Building Concrete Countertops
A carefully constructed mold is the key to creating a beautiful kitchen counter from everyday materials.
Synopsis: Famed California designer Fu-Tung Cheng explains how he makes cast concrete countertops for the kitchen, with tips on building accurate molds with sink and faucet knockouts and integral drain boards. He includes his successful recipe for concrete.
Concrete is a wondrous material. It has substance and mass, permanence and warmth. It assumes forms that irrevocably touch our daily lives: bridges, floors, walls, and now even countertops. I built my first concrete countertop with a friend in 1985 and was so encouraged that I began to design and build more of these “working sculptures.” After learning to control the process, I’ve made concrete my design material of choice in kitchens and baths.
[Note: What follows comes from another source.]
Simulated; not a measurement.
{"formula": "Ga4As3P", "space_group": "P-43m", "property": "point defect", "of": {"defect": "As on P's site"}, "method": {"name": "HSE06 supercell at one k-point, with the atoms held where r²SCAN left them after a search in PBEsol, and corrected for its size", "program": "VASP 6.6.1, with our DFT code for the band gap and the permittivities, and pydefect 0.10.1 for the correction", "known_error": "This sort of defect wasn't checked systematically, but donors' levels deeper than 0.1 eV were 0.3 eV from measured ones on average, and anion vacancies' 0.5 eV."}, "notes": ["Charges from +2 to −2 were calculated, in a supercell of 48 atoms whose images lie 9.7 Å apart. There, at one mean-value k-point, away from Γ, VASP relaxed twelve defect structures with PBEsol, and then, with r²SCAN, the best at each charge that the defect held. A relaxation stops, often at its first step in the second functional, once it is predicted to gain under 4 meV more in the first or 8 meV in the second, and that gain is counted. One that runs out of steps may have up to 50 meV left. The size correction (after Kumagai and Oba) uses a static permittivity of 12.9.", "VASP then ran HSE06 on one of the defect's structures and on the perfect cell, with the atoms held. Those are the states that were stable in r²SCAN or might become so, and the hybrid hasn't tested any other charge. The valence-band top is the perfect cell's highest level, moved by r²SCAN's step from its k-point to the true top, and the gap of 1.7 eV is HSE06's by our DFT code.", "An electron that might trap itself beside it wasn't sought. Only the nearest neighbours are listed, so longer bonds may be left out.", "The remaining notes are on the crystal's structure and ground state.", "The gap in r²SCAN is typically 20 to 30% too narrow, by our tests."], "structure": {"cell": {"a": 5.611}, "sites": [["Ga", "4e", 0.2457, 0.2457, 0.2457], ["As", "3c", 0, 0.5, 0.5], ["P", "1a", 0, 0, 0]], "relaxed_in": "r²SCAN", "starting_structure": "an ordered model of a disordered alloy, made by putting other elements into a structure from the Materials Project or the Crystallography Open Database and relaxing it with the learned potential PET-OMat"}, "values": {"host_band_gap_eV": 1.67, "stable_charges": [0], "transition_levels": []}, "ground_state": {"method": "r²SCAN", "program": "our DFT code", "energy_above_hull_meV_per_atom": 5, "magnetic_order": "none"}, "notes_on_the_results": {"notes": ["The defect is neutral at every Fermi level, with no level found in the gap. No positive state was found to be stable in the gap. No negative state was found to be stable in the gap.", "Counting from the valence-band top, the study from r²SCAN's energies, in the same gap, has no level in the gap.", "At a charge of 0, it has 4 Ga at 2.45 Å, where P had 4 Ga at 2.39 Å."]}, "run_times": {"this_property": ["Our DFT code, r²SCAN single point (8 atoms, 54 k-points): 6 s on 4 vCPUs (AMD EPYC).", "Our DFT code, HSE06 single point with band energies (8 atoms, 5×5×5 k-mesh, bands at 2 k-points): 35 s on 16 vCPUs (AMD EPYC).", "Our DFT code, r²SCAN single point with band energies (8 atoms, 5×5×5 k-mesh, bands at 4 k-points): 7 s on 4 vCPUs (AMD EPYC).", "Our DFT code, r²SCAN DFPT Γ-point phonons, permittivity and Born charges with their ground state (8 atoms, 128 k-points, 432-point k-mesh for the density and further k-points of its own for the field's response): 66 s on 16 vCPUs (AMD EPYC).", "pydefect, finite-size charge corrections, 11 runs: 2 s each on 4 vCPUs, summing to 22 s.", "Its runs, timed or not, include those on the perfect crystal, and the semilocal search for the defect's structures."]}}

The first step in building a concrete countertop is making the mold, a task that offers opportunities for creativity, but one that demands lots of attention to detail. A mold doesn’t require sophisticated materials or techniques, but the process can be conceptually challenging because the mold is a mirror image of the finished piece. When you construct a mold, you’re essentially building what is not in the countertop.
For my crew and me, a common project is a mold for a simple rectangular kitchen countertop that includes an undermounted sink, a faucet, a dishwasher air gap, and an integral drain board. As for any project of this sort, mixing and pouring the concrete are vital processes for a durable countertop.
The template comes first
Countertop layout begins with the template, which defines the size and shape of the countertop. It also records details such as walls that are out of square and becomes the notebook on which to write essential information such as the location of cabinet bays, plumbing, and appliances.
For template material, we use 3-in.- or 4-in.-wide strips of hollow-core door skins, but lauan plywood, foam board, or even stiff cardboard works, too. The template begins with one long strip placed along the back of the cabinets. A second strip establishes the front edge, overhanging the cabinet. After checking that the front piece is parallel with the face of the cabinets, we tack the strips in place temporarily with a couple of small finish nails.
Two crosspieces define the counter’s ends and are cut short so that they fit in the outer edges of the back and front strips. More crosspieces define the sink bay. Once all the pieces are in place and the template is square, we use hot-melt glue to attach the crosspieces to the front and back strips. We hold or clamp each glued joint until the glue has hardened.
Before removing the template from the cabinets, we note pertinent information on it, such as the position of the faucet. It’s a good idea to note on the template which side is the top, along with the front and back edges, especially if you’re making the mold off site. This all may seem obvious, but we’ve learned the hard way that such details aren’t always so clear once we’ve returned to the shop.